HARWICH —Bond rating agency Standard and Poor's has issued a stable outlook in the town's annual credit rating, retaining Harwich's AA-plus long-term rating. The rating is an important factor in the interest rate the town gets when borrowing money.
“The stable outlook on the long-term rating reflects our opinion of Harwich's very strong economy, supported by strong management with good financial policies and practices. We do not expect to change the rating during the two-year outlook period due to our expectation that Harwich will likely maintain its strong budgetary performance and very strong budgetary flexibility,” the company's report reads.
“We could raise the rating if Harwich were to take meaningful steps to mitigate pension and OPEB (other post employment benefits) liabilities, coupled with an increase in, and sustainment of, available resources to levels we believe would enhance budgetary flexibility, as well as be comparable with higher-rated peers.”
Although unlikely, during this outlook period S&P could lower the rating if budgetary performance and flexibility were to experience significant pressure due to rising pension and OPEB costs, the review states.
In making the determination, the report cites a very strong economy; strong management with good financial policies and practices; strong budgetary performance with a slight operating surplus in the general fund and an operating surplus at the total-governmental-fund level in FY17; very strong budgetary flexibility, with available fund balance in FY17 of 15 percent of operating expenditures; very strong liquidity, with total available cash at 32 percent of total governmental fund expenditures; and access to external liquidity “we consider strong.”
The report goes on to note that the town has a very strong debt and contingent liability position, with debt service carrying charges at 5.2 percent of expenditures and net direct debt that is 75.3 percent of total governmental fund revenue. There is low overall net debt at less than 3 percent of market value and rapid amortization, with 66 percent of debt scheduled to be retired within 10 years, but significant medium-term debt plans. The town did get a strong institutional framework score.
“It means the projected outlook is positive,” Town Administrator Christopher Clark said of the report. “If everything keeps going it's looking good. But there is a minor possibility of a negative outlook.”
He said the town has had healthy free cash certifications over the past two years and those funds have been used to build reserves. But they would likely have concerns if the accounts were drawn down. He also noted that S&P was concerned about the OPEB debt. Clark said only eight states in the nation do not participate in the federal Social Security Program. Massachusetts is one of them. S&P looks at these states a little differently. The other state don't have this liability, which otherwise falls to the federal government under Social Security, he said.

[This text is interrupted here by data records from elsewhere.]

# Neural-network predictions (not calculations)

- Pt5Dy6O12 in Pm-3m, no. 221, (100) surface plane: ML-r²SCAN specific surface energy 1.24 J m⁻²
- RbCdAs in P4/nmm, no. 129, (102) surface plane: ML-GGA-PBEsol specific surface energy 0.33 J m⁻²
- DyPt2Ge2 in P4/nmm, no. 129, (103) surface plane: ML-r²SCAN specific surface energy 1.08 J m⁻²
- HgInAlSnAs4 in P-421m, (110) surface: ML-r²SCAN specific surface energy 0.59 J m⁻²
- CaAg2Se2 in P-3m1, no. 164, (10-12) surface plane: ML-r2SCAN+rVV10 specific surface energy 0.58 J m⁻²
- Bi2SnS2 in P2_1/c, no. 14, (10-1) surface plane: ML-r²SCAN specific surface energy 0.17 J m⁻²
- Sr3Zr4O12 in Im-3, no. 204, (301) surface plane: ML-r2SCAN+rVV10 specific surface energy 1.32 J m⁻²
- zirconium monosilicide in Cmcm, no. 63, (010) surface plane: ML-GGA-PBEsol specific surface energy 2.12 J m⁻²
- MgPdPt in F-43m, no. 216, (111) surface plane: ML-r2SCAN+rVV10 specific surface energy 1.61 J m⁻²
- FeCo2Ge3 in P2_12_12_1, no. 19, (001) surface plane: ML-r²SCAN specific surface energy 1.29 J m⁻²
- Ti8C3Bi2 in C2/m, no. 12, (111) surface plane: ML-r²SCAN specific surface energy 1.39 J m⁻²
- Ca8AuSb5 in I-4, no. 82, (102) surface plane: ML-r2SCAN+rVV10 specific surface energy 0.77 J m⁻²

Clark said the town has to have a funding plan for OPEB, but he stressed the town has made progress over the past couple of years. But S&P is concerned that if there is an increase in retirements and pension, OPEB could have a negative budgetary impact.
Clark said he had been hoping for a AAA rating, which would provide the lowest interest rates for borrowing. He pointed out when he started 4.5 years ago, the town had 4 to 5 percent in reserves and the rating company wanted to see 8 to 12 percent.
“Now we're in the range of 18 percent,” Clark said, “but they've moved the numbers quite a bit,” seeking 18 to 25 percent in reserve. He called the increase in his tenure from 4.5 percent to 18 percent “phenomenal.” S&P wants to see the town in the 20 percent range for two to three years, Clark added the town has done well in building reserves in FY19.
“To have S&P review our finances and have such a strong statement about how positive they are is very encouraging,” Clark said.
He also pointed out S&P has cited the Cape communities as land rich and income average and that hurts the towns. The agency considers the towns retirement communities with people on fixed incomes. Those demographics are going to be hard to overcome when seeking the AAA rating, Clark added.